CODEWITHSUNDEEP
javascriptpromise
Angelki
Angelki

Reputation: 103

execution order of the code below and why?

Mainly the order of “promise2” and “async1 end”. I don't know why. 

async function async2() {
  console.log("async2");
}
new Promise(resolve => {
  resolve(async2());
}).then(() => {
  console.log("async1 end");
});

new Promise(function(resolve) {
  console.log("promise1");
  resolve();
}).then(function() {
  console.log("promise2");
});

Upvotes: 0

Views: 47

Answers (1)

Jonas Wilms
Jonas Wilms

Reputation: 138257

 resolve(async2());

is briefly the same as:

resolve(Promise.resolve())

So it creates a Promise that will resolve, and passes that to the resolution of another promise.

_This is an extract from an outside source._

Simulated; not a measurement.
{"formula": "CsCdBr3", "space_group": "P6_3/mmc", "property": "Seebeck coefficient against doping and temperature", "of": {"carriers": "electrons"}, "method": {"name": "Boltzmann equation at a constant relaxation time, on r²SCAN's bands with spin–orbit coupling and without rVV10", "program": "The DFT code and BoltzTraP2 26.3.1", "known_error": "In our only tests with gaps over 1 eV in r²SCAN, on three oxides and TiCoSb, whose gaps reach 2.2 eV, it fell short of all 14 measured coefficients, typically by a third."}, "notes": ["BoltzTraP2 interpolated the bands from 50 k-points that symmetry leaves distinct, and misses further points near the edges by about 4 meV.", "Each mass is that of one parabolic band with as many electrons and the same conductivity or Seebeck coefficient.", "The values without an axis are for grains of all orientations side by side.", "While one sign of carrier conducts, the coefficient depends on how the relaxation time changes with energy, and not on its length. The second set of values has scattering in proportion to the density of states, which in doped crystals missed measurements by more, nearly always falling short, and sometimes had the wrong sign.", "Doping only moves the Fermi level in the static crystal's bands, which is crude at 10²¹ per cm³. Phonon drag and polarons are left out, and whether the crystal can be so doped or so heated isn't calculated.", "The remaining notes are on the crystal's structure and ground state.", "The gap of a halide in r²SCAN+rVV10 is typically 25 to 35% too narrow, by our tests."], "structure": {"cell": {"a": 7.637, "c": 6.656}, "sites": [["Cs", "2c", "1/3", "2/3", 0.25], ["Cd", "2a", 0, 0, 0], ["Br", "6h", 0.8321, 0.6642, 0.25]], "relaxed_in": "r²SCAN+rVV10", "starting_structure": "a measured one from the Crystallography Open Database"}, "values": {"net_doping_per_cm3": [1e+18, 1e+19, 1e+20, 1e+21], "seebeck_coefficient_microvolt_per_K": {"300 K": [-360, -175, -48, -34], "600 K": [-453, -260, -105, -63], "900 K": [-524, -329, -164, -87]}, "seebeck_coefficient_with_scattering_by_density_of_states_microvolt_per_K": {"300 K": [-309, -134, -17, 10], "600 K": [-397, -206, -37, 28], "900 K": [-448, -252, -71, 34]}, "seebeck_coefficient_by_axis_microvolt_per_K": {"a": {"300 K": [-362, -177, -51, -37], "600 K": [-457, -264, -111, -67], "900 K": [-530, -336, -172, -91]}, "c": {"300 K": [-357, -172, -38, -16], "600 K": [-442, -248, -84, -41], "900 K": [-502, -306, -136, -67]}}, "conductivity_over_relaxation_time_1e18_per_ohm_m_s": {"300 K": [0.079, 0.78, 7.2, 33], "600 K": [0.075, 0.74, 6.5, 31], "900 K": [0.065, 0.64, 5.5, 29]}, "conductivity_over_relaxation_time_by_axis_1e18_per_ohm_m_s": {"a": {"300 K": [0.086, 0.86, 8.2, 41], "600 K": [0.083, 0.83, 7.5, 39], "900 K": [0.074, 0.73, 6.5, 37]}, "c": {"300 K": [0.063, 0.62, 5.1, 16], "600 K": [0.057, 0.56, 4.4, 14], "900 K": [0.046, 0.45, 3.5, 13]}}, "fermi_level_above_the_conduction_band_bottom_eV": {"300 K": [-0.04, 0.03, 0.21, 0.49], "600 K": [-0.14, -0.01, 0.18, 0.47], "900 K": [-0.27, -0.09, 0.14, 0.44]}, "conductivity_mass_in_electron_masses": {"300 K": [0.36, 0.36, 0.39, 0.86], "600 K": [0.38, 0.38, 0.44, 0.91], "900 K": [0.43, 0.44, 0.51, 0.98]}, "seebeck_mass_in_electron_masses": {"300 K": [0.35, 0.36, 0.35, 1.1], "600 K": [0.37, 0.37, 0.41, 1.1], "900 K": [0.42, 0.43, 0.5, 1.0]}, "highest_power_factor_over_relaxation_time_1e10_W_per_m_K2_s": {"300 K": 4.0, "600 K": 12, "900 K": 22}, "doping_at_that_power_factor_per_cm3": {"300 K": 7e+20, "600 K": 8e+20, "900 K": 8e+20}, "seebeck_coefficient_at_that_power_factor_microvolt_per_K": {"300 K": -38, "600 K": -68, "900 K": -94}, "with_a_coefficient_of_at_least_100_microvolt_per_K": {"highest_power_factor_over_relaxation_time_1e10_W_per_m_K2_s": {"300 K": 2.5, "600 K": 7.2, "900 K": 22}, "doping_at_that_power_factor_per_cm3": {"300 K": 2e+19, "600 K": 1e+20, "900 K": 7e+20}, "seebeck_coefficient_at_that_power_factor_microvolt_per_K": {"300 K": -128, "600 K": -101, "900 K": -100}}, "gap_of_these_bands_eV": 3.46}, "ground_state": {"method": "r²SCAN+rVV10", "program": "dft", "energy_above_hull_meV_per_atom": 0, "magnetic_order": "none"}, "notes_on_the_results": {"notes": ["The bands have a gap of 3.46 eV, against a gap of 3.58 eV without spin–orbit coupling.", "Within 0.3 eV of their bottom, the conduction bands have minima at Γ (one valley).", "The highest power factor is sought among the dopings of 10¹⁷ to 10²¹ per cm³ that give the coefficient the carriers' own sign, and leave the Fermi level within 0.5 eV of the gap. At 300, 600 and 900 K its coefficient is under 100 μV/K in size, so the carriers' own conduction of heat would leave a poor thermoelectric.", "The remaining notes are on the crystal's structure and ground state.", "The crystal's relaxation began in space group P6_3mc with 10 atoms in the primitive cell, and ended within 0.03 Å of the higher symmetry of space group P6_3/mmc."]}, "run_times": {"this_property": ["r²SCAN single point, 2 runs (10 atoms): 8 s (36 k-points) and 14 s (150 k-points) on 4 vCPUs (AMD EPYC).", "r²SCAN single point with band energies, 2 runs (10 atoms, 36 k-points): 10 s (bands at 8 k-points) and 17 s (bands at 40 k-points) on 4 vCPUs (AMD EPYC).", "r²SCAN+SOC single point with band energies, 3 runs (10 atoms, 36 k-points): from 12 s (bands at 6 k-points) to 46 s (bands at 20 k-points) on 16 vCPUs (Intel Xeon), summing to 85 s.", "BoltzTraP2, band interpolation and Boltzmann transport (10 atoms, 12 bands, 50 irreducible k-points): 3 s on 4 vCPUs (AMD EPYC).", "BoltzTraP2, band interpolation and search for valleys (10 atoms, 12 bands, 50 irreducible k-points): 2 s on 4 vCPUs (AMD EPYC).", "Together these used 26 vCPU-minutes."]}}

As Promises get flattened (resolving a promise with a promise, will make the outer promise wait for the inner), your examples could be simplified to:

 Promise.resolve("first").then(console.log);

 Promise.resolve("second")
   .then(it => it) 
   .then(console.log);

Now resolving a Promise is guaranteed to be asynchronous, so even if you resolve it synchronously like in your case, the .then callbacks will only be called after 1 tick. Now the first one will log after one tick, the second one will also resolve after one tick, then the chained Promise will resolve which will then wait another tick till the third one is done.

Therefore “promise2” will be logged after one tick, and “async1 end” after two ticks.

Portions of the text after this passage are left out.